I am going to try to walk for a few minutes after work every day.  There is a cemetery on a hill behind my home and I am going to visit there each evening.  The Summerland is a name Pagans sometimes use to refer to the place our souls may go after incarnation, or that our spirits might visit between incarnations.  It is a place of beauty and peace and rest, full of pleasures and fruit and flowers. But the word invokes in me the life of summer in the land where I live, where I have lived my entire life.  I need to spend some time everyday in the land of summer…at least until the Wheel turns again.

Sunday, June 9, 2013

Hedonism

I am a hedonist.  Perhaps not in the classic definition, I don’t believe that pleasure is the only good thing, the only goal worthy of pursuit.  But I do believe that pleasure and joy and happiness are noble goals.  I believe that I am in this body, in this incarnation to experience the physical, the emotional, the intellectual and the inspirational.  Pleasure and pain, loss and longing, joy and grief, happiness and sorrow, love and despair are all worth experiencing, this is about how very important it is to experience the physical pleasure of life.  This is about the treasures that I experience because I am alive.
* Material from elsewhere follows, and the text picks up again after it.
Estimates for ideal, clean interfaces

estimated r2SCAN+rVV10 gives the cubic ScNiSb (110)/α-CaF₂ (110) interface a work of interfacial separation of 0.81 J m-2. estimated r2SCAN+rVV10 predicts that the hexagonal TiB₂ (0001)/trigonal SrZn₂P₂ (0001) interface (remark: this method failed a lab check: work of separation) has a work of interfacial separation of 2.96 J m-2. estimated r2SCAN+rVV10 predicts that P63/mmc AuSn(0001) on Pm-3m TiRe(110) has a work of interfacial separation of 3.37 J m-2. estimated r2SCAN+rVV10 predicts that the Cu3Au-type VIr₃ (110)/B2 HoHg (100) interface has a work of interfacial separation of 4.58 J m-2. estimated r2SCAN+rVV10 predicts that the Co2Si-type Ni₂Ge (100)/face-centered cubic Au (110) interface has a work of interfacial separation of 2.32 J m-2. estimated r2SCAN+rVV10 gives Pna21 BiInO3(100) on Fd-3m ZnAl2O4(110) a work of interfacial separation of 2.74 J m-2. estimated r2SCAN+rVV10 gives the cubic YH₂ (110)/tetragonal MnAl (001) interface a work of interfacial separation of 2.18 J m-2. estimated r2SCAN+rVV10 gives P63/m Nb3Se4(10-10) on I4/mcm Mo5Si3(101) a work of interfacial separation of 2.37 J m-2.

The silky sweetness of a piece of chocolate melting on my tongue and the first sip of coffee, warming me from the inside as it travels down my throat to my belly.

The breeze drifting in through open windows and greeting me in my bed and the comfort of warm soft blankets against my skin.  The sound and vibration of my Pwca curling up against me and purring until he falls asleep and the warmth and softness of his fur against my hand.

Birdsong outside my windows in the morning and the chirping of crickets at night.  The wind whispering in the leaves of trees and water dancing over rocks in the stream and heavy rain drumming against the earth.

The cool, heavy stone in the palm of my hand, the light of the sun or the moon shining in the window and reflecting off the crystal bowl of water on my alter.  The light of the candles flickering and the scent of incense drifting in my room.  The sound of my prayers as I sing them in the evening and the feeling of power emanating from my body to make those prayers.

The sparkle of water on my skin in sunlight and the feeling of the breeze making the droplets dance.  The sound and light and color of snowfall and of sunrise and stars sparkling in the clear night sky.  The glow and crackle of a wood-fire and the voices of beloveds singing and laughing and talking into the evening.  The feeling of a favorite dress moving as I dance.  The silky coolness of mud between my toes. 

The kiss of a lover that quickens my pulse and raises my body temperature and leaves me breathless.  The caress of a beloved, her soft, cool, slender fingers or his strong warm hands.  The soft place just above the hip that needs to be kissed and the smile that results.  The music of a loved one’s laughter and the sheer joy in knowing that I made them happy.

The fluid expressions on the face of an infant and the completely self-absorbed determination of a toddler testing the realization that they can impact their world. 

The soft steady breathing of a beloved as they sleep.  The quickening of the babe inside the womb, the warmth and weight of the newborn in the crook of my arm, the strength of my sons as I hug them as grown men.  The feeling of my daughters’ hair as I brush it with my hands, the indulgent smiles of my grown children when I tell them that they are beautiful and that I love them. 

The memory of all of these pleasures.  These are the lights, the treasures, the gifts of life.  These are why I am here and why I am grateful and happy to be.